What the task requires - Every line below that holds the string "hexagonal" should be copied.
=== Section Start ===
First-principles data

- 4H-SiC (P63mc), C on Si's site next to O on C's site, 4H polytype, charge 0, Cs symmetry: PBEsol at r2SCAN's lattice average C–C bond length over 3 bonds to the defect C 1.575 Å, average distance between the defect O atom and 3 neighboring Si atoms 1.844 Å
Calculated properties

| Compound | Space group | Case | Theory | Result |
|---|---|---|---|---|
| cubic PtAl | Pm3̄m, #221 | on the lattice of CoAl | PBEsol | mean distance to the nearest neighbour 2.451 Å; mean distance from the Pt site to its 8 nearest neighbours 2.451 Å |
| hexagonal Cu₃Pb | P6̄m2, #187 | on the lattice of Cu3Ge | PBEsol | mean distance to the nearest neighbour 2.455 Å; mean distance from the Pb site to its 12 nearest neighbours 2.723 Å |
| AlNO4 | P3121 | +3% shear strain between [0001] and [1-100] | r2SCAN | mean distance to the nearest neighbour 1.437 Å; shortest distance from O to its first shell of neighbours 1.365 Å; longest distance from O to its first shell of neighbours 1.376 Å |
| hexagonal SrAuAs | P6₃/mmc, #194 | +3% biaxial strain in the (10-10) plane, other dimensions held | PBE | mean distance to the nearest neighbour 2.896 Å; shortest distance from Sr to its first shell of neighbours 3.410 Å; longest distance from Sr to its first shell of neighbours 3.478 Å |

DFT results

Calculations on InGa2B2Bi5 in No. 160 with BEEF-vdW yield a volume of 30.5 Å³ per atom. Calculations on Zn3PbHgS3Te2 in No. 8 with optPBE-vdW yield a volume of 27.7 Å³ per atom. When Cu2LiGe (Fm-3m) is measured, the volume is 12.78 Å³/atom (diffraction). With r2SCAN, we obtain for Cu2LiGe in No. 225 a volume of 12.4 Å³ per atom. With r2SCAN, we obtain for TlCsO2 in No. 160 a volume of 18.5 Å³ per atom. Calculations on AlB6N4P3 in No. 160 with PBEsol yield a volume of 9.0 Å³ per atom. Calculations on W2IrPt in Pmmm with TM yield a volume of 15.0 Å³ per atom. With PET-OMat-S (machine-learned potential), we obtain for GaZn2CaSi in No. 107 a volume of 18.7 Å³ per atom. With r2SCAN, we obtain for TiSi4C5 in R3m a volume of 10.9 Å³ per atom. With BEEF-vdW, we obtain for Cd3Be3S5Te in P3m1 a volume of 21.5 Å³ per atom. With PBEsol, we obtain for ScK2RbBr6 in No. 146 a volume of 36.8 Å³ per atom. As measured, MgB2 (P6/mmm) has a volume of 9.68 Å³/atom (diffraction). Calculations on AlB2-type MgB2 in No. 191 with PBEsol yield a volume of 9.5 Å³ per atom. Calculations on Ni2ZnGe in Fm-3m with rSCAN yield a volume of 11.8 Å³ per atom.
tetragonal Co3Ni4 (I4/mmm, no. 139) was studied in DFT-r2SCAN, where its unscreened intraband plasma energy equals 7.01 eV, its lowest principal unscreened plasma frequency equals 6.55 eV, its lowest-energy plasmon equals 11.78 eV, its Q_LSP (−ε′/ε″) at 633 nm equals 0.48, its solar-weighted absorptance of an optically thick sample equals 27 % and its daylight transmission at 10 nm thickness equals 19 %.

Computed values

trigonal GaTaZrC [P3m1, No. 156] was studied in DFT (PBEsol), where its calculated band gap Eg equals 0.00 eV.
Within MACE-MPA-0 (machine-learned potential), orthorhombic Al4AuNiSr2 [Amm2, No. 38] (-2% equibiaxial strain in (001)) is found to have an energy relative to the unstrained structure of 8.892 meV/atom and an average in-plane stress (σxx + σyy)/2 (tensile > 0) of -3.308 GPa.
=== Section End ===
=== Section Start ===
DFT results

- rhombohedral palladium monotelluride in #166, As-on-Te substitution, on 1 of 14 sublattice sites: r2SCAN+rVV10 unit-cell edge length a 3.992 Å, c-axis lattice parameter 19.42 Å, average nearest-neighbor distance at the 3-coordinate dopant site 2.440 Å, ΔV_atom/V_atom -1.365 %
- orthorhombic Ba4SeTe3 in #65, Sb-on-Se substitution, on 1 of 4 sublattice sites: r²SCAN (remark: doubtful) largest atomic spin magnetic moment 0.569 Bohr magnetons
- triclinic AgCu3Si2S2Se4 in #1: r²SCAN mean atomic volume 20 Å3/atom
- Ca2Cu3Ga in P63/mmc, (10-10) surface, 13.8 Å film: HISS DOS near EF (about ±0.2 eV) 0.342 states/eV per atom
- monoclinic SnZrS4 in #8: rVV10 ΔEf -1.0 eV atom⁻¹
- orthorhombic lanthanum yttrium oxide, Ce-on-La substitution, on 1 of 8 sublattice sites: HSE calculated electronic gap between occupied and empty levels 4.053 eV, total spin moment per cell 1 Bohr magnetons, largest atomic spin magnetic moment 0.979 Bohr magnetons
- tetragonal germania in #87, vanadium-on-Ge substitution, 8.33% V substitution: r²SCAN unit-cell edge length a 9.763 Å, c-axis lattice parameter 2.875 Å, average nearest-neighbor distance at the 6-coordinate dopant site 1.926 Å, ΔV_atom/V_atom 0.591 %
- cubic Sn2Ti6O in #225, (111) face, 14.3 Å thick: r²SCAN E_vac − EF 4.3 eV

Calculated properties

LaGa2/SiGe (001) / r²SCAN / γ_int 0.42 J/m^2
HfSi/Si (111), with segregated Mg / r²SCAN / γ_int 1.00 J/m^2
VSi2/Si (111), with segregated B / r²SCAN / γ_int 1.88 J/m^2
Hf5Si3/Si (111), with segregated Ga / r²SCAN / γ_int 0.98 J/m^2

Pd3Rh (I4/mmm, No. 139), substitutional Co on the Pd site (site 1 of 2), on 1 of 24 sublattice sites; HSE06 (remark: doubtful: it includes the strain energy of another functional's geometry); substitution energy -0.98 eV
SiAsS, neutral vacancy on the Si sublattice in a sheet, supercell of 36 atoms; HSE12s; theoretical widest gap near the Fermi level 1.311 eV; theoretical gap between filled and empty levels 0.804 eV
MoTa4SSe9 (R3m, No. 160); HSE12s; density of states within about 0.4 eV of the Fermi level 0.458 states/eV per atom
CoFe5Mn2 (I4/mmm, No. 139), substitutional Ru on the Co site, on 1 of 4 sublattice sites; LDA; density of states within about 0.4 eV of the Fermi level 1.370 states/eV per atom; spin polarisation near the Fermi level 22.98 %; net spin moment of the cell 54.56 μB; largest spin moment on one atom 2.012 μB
=== Section End ===
=== Section Start ===
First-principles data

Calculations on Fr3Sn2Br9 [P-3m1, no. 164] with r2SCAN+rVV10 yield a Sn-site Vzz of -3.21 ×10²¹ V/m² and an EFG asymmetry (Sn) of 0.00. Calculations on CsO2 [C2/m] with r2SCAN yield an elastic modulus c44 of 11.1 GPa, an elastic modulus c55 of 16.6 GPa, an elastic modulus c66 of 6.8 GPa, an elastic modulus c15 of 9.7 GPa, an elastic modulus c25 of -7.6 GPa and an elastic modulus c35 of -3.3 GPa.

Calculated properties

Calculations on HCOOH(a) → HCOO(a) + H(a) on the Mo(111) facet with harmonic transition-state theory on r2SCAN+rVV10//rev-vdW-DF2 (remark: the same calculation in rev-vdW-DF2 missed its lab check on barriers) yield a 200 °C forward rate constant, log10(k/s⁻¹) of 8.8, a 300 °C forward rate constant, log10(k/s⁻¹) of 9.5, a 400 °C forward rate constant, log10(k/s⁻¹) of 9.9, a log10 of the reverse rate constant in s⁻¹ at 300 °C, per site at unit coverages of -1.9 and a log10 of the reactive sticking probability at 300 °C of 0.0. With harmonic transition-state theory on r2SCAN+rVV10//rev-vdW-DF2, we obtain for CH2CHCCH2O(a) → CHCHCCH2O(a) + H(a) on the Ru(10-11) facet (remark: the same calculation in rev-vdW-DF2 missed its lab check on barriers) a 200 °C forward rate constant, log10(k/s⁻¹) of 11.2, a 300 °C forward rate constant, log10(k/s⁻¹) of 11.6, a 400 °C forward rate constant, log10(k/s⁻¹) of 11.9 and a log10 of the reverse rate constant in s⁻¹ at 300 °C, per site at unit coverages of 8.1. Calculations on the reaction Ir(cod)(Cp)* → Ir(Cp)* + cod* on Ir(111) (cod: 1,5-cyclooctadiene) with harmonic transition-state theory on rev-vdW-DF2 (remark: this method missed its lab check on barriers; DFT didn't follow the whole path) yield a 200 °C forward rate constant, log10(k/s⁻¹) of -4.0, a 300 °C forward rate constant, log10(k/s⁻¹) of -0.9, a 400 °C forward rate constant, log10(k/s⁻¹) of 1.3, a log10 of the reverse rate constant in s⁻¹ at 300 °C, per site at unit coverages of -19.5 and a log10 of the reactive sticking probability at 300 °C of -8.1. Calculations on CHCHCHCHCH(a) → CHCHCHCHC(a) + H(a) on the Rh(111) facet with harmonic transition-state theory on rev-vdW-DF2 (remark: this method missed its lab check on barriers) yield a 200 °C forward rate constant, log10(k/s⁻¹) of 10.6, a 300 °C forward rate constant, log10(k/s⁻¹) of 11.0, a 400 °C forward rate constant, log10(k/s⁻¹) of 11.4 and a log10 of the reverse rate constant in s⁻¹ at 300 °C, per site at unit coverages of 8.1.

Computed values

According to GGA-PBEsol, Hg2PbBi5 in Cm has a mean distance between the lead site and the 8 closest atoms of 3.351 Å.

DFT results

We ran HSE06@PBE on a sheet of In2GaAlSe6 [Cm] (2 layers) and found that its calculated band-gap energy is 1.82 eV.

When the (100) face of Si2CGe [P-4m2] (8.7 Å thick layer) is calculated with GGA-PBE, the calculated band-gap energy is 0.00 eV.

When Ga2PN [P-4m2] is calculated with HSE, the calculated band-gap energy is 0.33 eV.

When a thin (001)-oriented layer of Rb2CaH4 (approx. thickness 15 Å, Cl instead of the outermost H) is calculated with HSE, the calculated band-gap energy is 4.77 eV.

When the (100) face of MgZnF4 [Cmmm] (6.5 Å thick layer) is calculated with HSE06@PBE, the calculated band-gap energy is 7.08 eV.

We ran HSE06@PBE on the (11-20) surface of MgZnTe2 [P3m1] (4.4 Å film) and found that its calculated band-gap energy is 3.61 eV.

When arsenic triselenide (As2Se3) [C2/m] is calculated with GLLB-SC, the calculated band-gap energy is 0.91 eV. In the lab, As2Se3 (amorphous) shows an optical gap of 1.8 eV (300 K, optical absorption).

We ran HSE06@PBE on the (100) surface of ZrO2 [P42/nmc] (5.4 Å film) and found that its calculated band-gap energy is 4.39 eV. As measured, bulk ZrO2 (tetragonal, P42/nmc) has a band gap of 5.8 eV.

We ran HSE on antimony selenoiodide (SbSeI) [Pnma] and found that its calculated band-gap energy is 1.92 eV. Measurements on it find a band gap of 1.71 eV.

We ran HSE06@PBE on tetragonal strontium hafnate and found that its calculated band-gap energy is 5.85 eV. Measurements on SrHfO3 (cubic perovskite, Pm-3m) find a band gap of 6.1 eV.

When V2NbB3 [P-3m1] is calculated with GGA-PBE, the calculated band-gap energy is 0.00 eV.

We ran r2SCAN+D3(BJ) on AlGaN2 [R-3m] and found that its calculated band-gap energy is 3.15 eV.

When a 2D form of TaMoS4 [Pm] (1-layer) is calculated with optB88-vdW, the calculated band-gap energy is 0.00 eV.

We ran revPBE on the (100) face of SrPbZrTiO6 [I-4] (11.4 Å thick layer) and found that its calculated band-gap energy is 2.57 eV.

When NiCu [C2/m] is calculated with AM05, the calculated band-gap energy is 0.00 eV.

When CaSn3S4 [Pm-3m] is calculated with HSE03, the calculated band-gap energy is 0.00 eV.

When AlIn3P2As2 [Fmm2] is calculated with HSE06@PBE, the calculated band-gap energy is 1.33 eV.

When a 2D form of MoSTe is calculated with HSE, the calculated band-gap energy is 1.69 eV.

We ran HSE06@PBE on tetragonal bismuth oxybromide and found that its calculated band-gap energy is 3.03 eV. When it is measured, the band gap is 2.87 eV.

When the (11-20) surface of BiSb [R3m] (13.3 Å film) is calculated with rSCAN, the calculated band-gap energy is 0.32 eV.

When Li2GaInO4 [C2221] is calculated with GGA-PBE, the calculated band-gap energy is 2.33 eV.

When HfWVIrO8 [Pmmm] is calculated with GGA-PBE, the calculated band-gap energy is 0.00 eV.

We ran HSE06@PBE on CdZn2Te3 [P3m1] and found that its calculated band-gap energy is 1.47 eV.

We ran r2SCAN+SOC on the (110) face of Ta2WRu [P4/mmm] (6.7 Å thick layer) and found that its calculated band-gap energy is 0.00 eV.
=== Section End ===
Expected answer -
| hexagonal Cu₃Pb | P6̄m2, #187 | on the lattice of Cu3Ge | PBEsol | mean distance to the nearest neighbour 2.455 Å; mean distance from the Pb site to its 12 nearest neighbours 2.723 Å |
| hexagonal SrAuAs | P6₃/mmc, #194 | +3% biaxial strain in the (10-10) plane, other dimensions held | PBE | mean distance to the nearest neighbour 2.896 Å; shortest distance from Sr to its first shell of neighbours 3.410 Å; longest distance from Sr to its first shell of neighbours 3.478 Å |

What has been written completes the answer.